Giovanni Paisiello's short aria Nel Cor is brisk and very pretty. Popular with both male and female singers, this little opera aria is perfect for students just venturing into classical vocal music.
Perhaps because it IS such a short aria, more advanced and professional singers frequently
repeat the melody, with variations and embellishments, once or even twice.
Below are three traditional versions of the melody which differ very slightly from each other. I have offered them in three different keys:
This song provides a good example of how a tricky spot in a song can be turned into an exercise. At the word "la" which follows "brillar" in version 3, the descending thirty-second notes are difficult to execute crisply, so I asked my "sometime" teacher (John d"Armand of Juneau, Alaska) for some advice. Should I place emphasis on the first note in the group?

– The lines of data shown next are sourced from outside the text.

{"formula": "Bi₂MgO₄", "sg": "C2/m", "case": "(010) facet, 8.4 Å film", "xc": "HSE06", "ionization potential [eV]": 5.84}
{"formula": "MgSe₂", "sg": "C2/m", "case": "(010) facet, 8.9 Å film", "xc": "LDA", "ionization potential [eV]": 5.16}
{"formula": "HgSbAs", "sg": "P3m1", "case": "(11-20) facet, 4.0 Å film", "xc": "HSE06", "ionization potential [eV]": 4.82}
{"formula": "AlCs₆Sb₃", "sg": "P2₁/m", "case": "(010) facet, 9.7 Å film", "xc": "r²SCAN", "ionization potential [eV]": 2.13}
{"formula": "LiKO", "sg": "Cmce", "case": "(001) facet, 9.6 Å film", "xc": "PBEsol", "ionization potential [eV]": 4.07}
{"formula": "SnCa₂S₄", "sg": "Pbam", "case": "(100) facet, 14.1 Å film", "xc": "r²SCAN", "ionization potential [eV]": 5.60}
{"formula": "ThCs₂I₆", "sg": "Fm-3m", "case": "(111) facet, 13.7 Å film", "xc": "r²SCAN", "ionization potential [eV]": 6.18}
{"formula": "PdGeS₃", "sg": "Cmc2₁", "case": "two-dimensional crystal, 2 layers", "xc": "HSE06", "ionization potential [eV]": 6.27}
{"formula": "SnAg₂RaS₄", "sg": "I222", "case": "(010) facet, 3.6 Å film", "xc": "r²SCAN", "ionization potential [eV]": 5.94}
{"formula": "BiYO₂I₂", "case": "bromine-for-iodine substitution (Br_{I}) (next to 1 Bi, 4 I, 4 O and 4 Y) in a sheet, 1 in 8", "xc": "WC", "remark": "doubtful", "ionization potential [eV]": 6.04}
{"formula": "MgTe", "case": "(010) film, about 14 Å thick, with S for the outermost Te", "xc": "LDA", "ionization potential [eV]": 5.58}
{"formula": "ZrBa₂Li₂S₅", "sg": "C2/m", "case": "(010) facet, 4.0 Å film", "xc": "r²SCAN", "ionization potential [eV]": 5.52}
{"formula": "PtK₂H₄", "sg": "P4₂/mnm", "case": "(100) facet, 11.1 Å film", "xc": "TM", "ionization potential [eV]": 4.70}
{"formula": "perovskite zinc metagermanate", "sg": "Pnma", "case": "(001) facet, 5.0 Å film", "xc": "HSEsol", "ionization potential [eV]": 7.64}
{"formula": "AuSr₂Sb", "sg": "Fm-3m", "case": "(110) facet, 5.5 Å film", "xc": "HSE06", "ionization potential [eV]": 3.24}
{"formula": "ScAsS", "sg": "P4/nmm", "case": "(100) facet, 7.3 Å film", "xc": "SCAN+rVV10", "ionization potential [eV]": 5.17}
{"formula": "ScAsSe", "sg": "Pnma", "case": "(001) facet, 18.1 Å film", "xc": "r²SCAN", "ionization potential [eV]": 5.05}
{"formula": "AlGaTe₃", "sg": "Cc", "case": "(010) facet, 12.6 Å film", "xc": "HLE17", "ionization potential [eV]": 6.21}
{"formula": "BiScTe₃", "case": "two-dimensional crystal", "xc": "HISS", "remark": "doubtful", "ionization potential [eV]": 6.81}
{"formula": "Sr2NF", "case": "(001) film, about 13 Å thick, with H for the outermost F", "xc": "r²SCAN", "ionization potential [eV]": 2.57}
{"formula": "Sr4PbS5", "sg": "I4/mmm", "case": "(100) surface, 8.4 Å film", "xc": "GAM", "ionization potential [eV]": 4.32}
{"formula": "AuNaSe₂", "sg": "P2₁/c", "case": "(010) facet, 4.2 Å film", "xc": "HISS", "ionization potential [eV]": 5.71}
{"formula": "Cs₂Sb₂Al₂O₇", "sg": "P-3m1", "case": "(10-11) facet, 8.7 Å film", "xc": "BLYP", "ionization potential [eV]": 4.15}
{"formula": "ZnSeF", "sg": "C2", "case": "(100) facet, 17.0 Å film", "xc": "r²SCAN", "ionization potential [eV]": 6.02}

No, he suggested placing a bit of stress on the second note -- and indeed, this helped.
So I also turned it into an exercise: "lah-AH-ah-ah, lah-AH-ah-ah, lah-AH-ah-ah, lah-AH-ah-ah." Sung several times over and over, this greatly helped my and students' facility in that passage!
For the piano accompaniments for you or an accompanist, look for these three books:
26 Italian Songs and Arias, Classical Contest Solos,24 Italian Songs and Arias.
All these books now come with a CD. The version in the book edited by John Paton (26 Songs) can be used as a solo or as a duet. (His lyrics differ slightly from the other
versions, and also his accompaniments are sparser, in an attempt to more nearly approximate the original accompaniments. The other books' accompaniments have a lusher, more Romantic feeling.)
One of my senior high school students sang this piece last year for two singing auditions. Despite my misgivings about using Nel Cor, as it is so well-known (it seems to be in all the
major Italian collections), my voice student gained access into a musical group in the first instance, and received a college music scholarship in the second case.
Perhaps it makes it that much easier for judges to compare students during singing auditions if they are all singing the same songs!